● Goal of the exercise
All of the data is to be set down again without any alteration.

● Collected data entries
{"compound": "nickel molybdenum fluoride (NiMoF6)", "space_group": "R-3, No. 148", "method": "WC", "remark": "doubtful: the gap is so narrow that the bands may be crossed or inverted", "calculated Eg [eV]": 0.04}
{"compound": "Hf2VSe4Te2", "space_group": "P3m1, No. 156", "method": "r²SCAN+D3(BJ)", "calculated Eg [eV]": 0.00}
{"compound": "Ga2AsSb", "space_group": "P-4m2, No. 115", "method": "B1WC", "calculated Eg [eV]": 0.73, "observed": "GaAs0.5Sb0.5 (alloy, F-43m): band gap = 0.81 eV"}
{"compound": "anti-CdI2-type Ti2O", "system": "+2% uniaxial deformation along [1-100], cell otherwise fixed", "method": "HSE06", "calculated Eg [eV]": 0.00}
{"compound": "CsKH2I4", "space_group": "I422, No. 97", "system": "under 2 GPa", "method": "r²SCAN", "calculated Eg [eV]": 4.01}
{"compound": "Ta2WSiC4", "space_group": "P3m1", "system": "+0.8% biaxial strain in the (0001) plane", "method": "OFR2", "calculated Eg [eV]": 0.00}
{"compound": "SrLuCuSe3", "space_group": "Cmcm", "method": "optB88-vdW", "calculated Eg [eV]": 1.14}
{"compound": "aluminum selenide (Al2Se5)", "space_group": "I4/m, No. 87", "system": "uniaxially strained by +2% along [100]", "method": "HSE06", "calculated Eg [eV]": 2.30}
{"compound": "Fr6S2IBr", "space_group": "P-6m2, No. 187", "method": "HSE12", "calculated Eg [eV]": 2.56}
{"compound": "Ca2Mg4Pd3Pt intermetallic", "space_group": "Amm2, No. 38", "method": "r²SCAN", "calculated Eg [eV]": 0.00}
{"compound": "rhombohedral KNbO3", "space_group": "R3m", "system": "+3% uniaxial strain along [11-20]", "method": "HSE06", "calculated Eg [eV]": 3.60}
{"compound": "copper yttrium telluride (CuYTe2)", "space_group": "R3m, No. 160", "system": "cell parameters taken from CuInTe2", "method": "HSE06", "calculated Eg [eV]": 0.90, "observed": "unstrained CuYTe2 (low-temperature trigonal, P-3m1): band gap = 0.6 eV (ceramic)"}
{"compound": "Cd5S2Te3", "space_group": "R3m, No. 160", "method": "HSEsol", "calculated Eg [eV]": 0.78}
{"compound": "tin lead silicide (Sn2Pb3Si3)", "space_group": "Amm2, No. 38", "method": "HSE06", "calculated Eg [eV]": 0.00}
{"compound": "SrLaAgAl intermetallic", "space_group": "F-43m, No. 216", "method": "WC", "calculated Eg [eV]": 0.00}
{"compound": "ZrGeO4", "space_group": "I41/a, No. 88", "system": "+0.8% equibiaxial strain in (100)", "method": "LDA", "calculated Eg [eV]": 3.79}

● Finished task
{"compound": "nickel molybdenum fluoride (NiMoF6)", "space_group": "R-3, No. 148", "method": "WC", "remark": "doubtful: the gap is so narrow that the bands may be crossed or inverted", "calculated Eg [eV]": 0.04}
{"compound": "Hf2VSe4Te2", "space_group": "P3m1, No. 156", "method": "r²SCAN+D3(BJ)", "calculated Eg [eV]": 0.00}
{"compound": "Ga2AsSb", "space_group": "P-4m2, No. 115", "method": "B1WC", "calculated Eg [eV]": 0.73, "observed": "GaAs0.5Sb0.5 (alloy, F-43m): band gap = 0.81 eV"}
{"compound": "anti-CdI2-type Ti2O", "system": "+2% uniaxial deformation along [1-100], cell otherwise fixed", "method": "HSE06", "calculated Eg [eV]": 0.00}
{"compound": "CsKH2I4", "space_group": "I422, No. 97", "system": "under 2 GPa", "method": "r²SCAN", "calculated Eg [eV]": 4.01}
{"compound": "Ta2WSiC4", "space_group": "P3m1", "system": "+0.8% biaxial strain in the (0001) plane", "method": "OFR2", "calculated Eg [eV]": 0.00}
{"compound": "SrLuCuSe3", "space_group": "Cmcm", "method": "optB88-vdW", "calculated Eg [eV]": 1.14}
{"compound": "aluminum selenide (Al2Se5)", "space_group": "I4/m, No. 87", "system": "uniaxially strained by +2% along [100]", "method": "HSE06", "calculated Eg [eV]": 2.30}
{"compound": "Fr6S2IBr", "space_group": "P-6m2, No. 187", "method": "HSE12", "calculated Eg [eV]": 2.56}
{"compound": "Ca2Mg4Pd3Pt intermetallic", "space_group": "Amm2, No. 38", "method": "r²SCAN", "calculated Eg [eV]": 0.00}
{"compound": "rhombohedral KNbO3", "space_group": "R3m", "system": "+3% uniaxial strain along [11-20]", "method": "HSE06", "calculated Eg [eV]": 3.60}
{"compound": "copper yttrium telluride (CuYTe2)", "space_group": "R3m, No. 160", "system": "cell parameters taken from CuInTe2", "method": "HSE06", "calculated Eg [eV]": 0.90, "observed": "unstrained CuYTe2 (low-temperature trigonal, P-3m1): band gap = 0.6 eV (ceramic)"}
{"compound": "Cd5S2Te3", "space_group": "R3m, No. 160", "method": "HSEsol", "calculated Eg [eV]": 0.78}
{"compound": "tin lead silicide (Sn2Pb3Si3)", "space_group": "Amm2, No. 38", "method": "HSE06", "calculated Eg [eV]": 0.00}
{"compound": "SrLaAgAl intermetallic", "space_group": "F-43m, No. 216", "method": "WC", "calculated Eg [eV]": 0.00}
{"compound": "ZrGeO4", "space_group": "I41/a, No. 88", "system": "+0.8% equibiaxial strain in (100)", "method": "LDA", "calculated Eg [eV]": 3.79}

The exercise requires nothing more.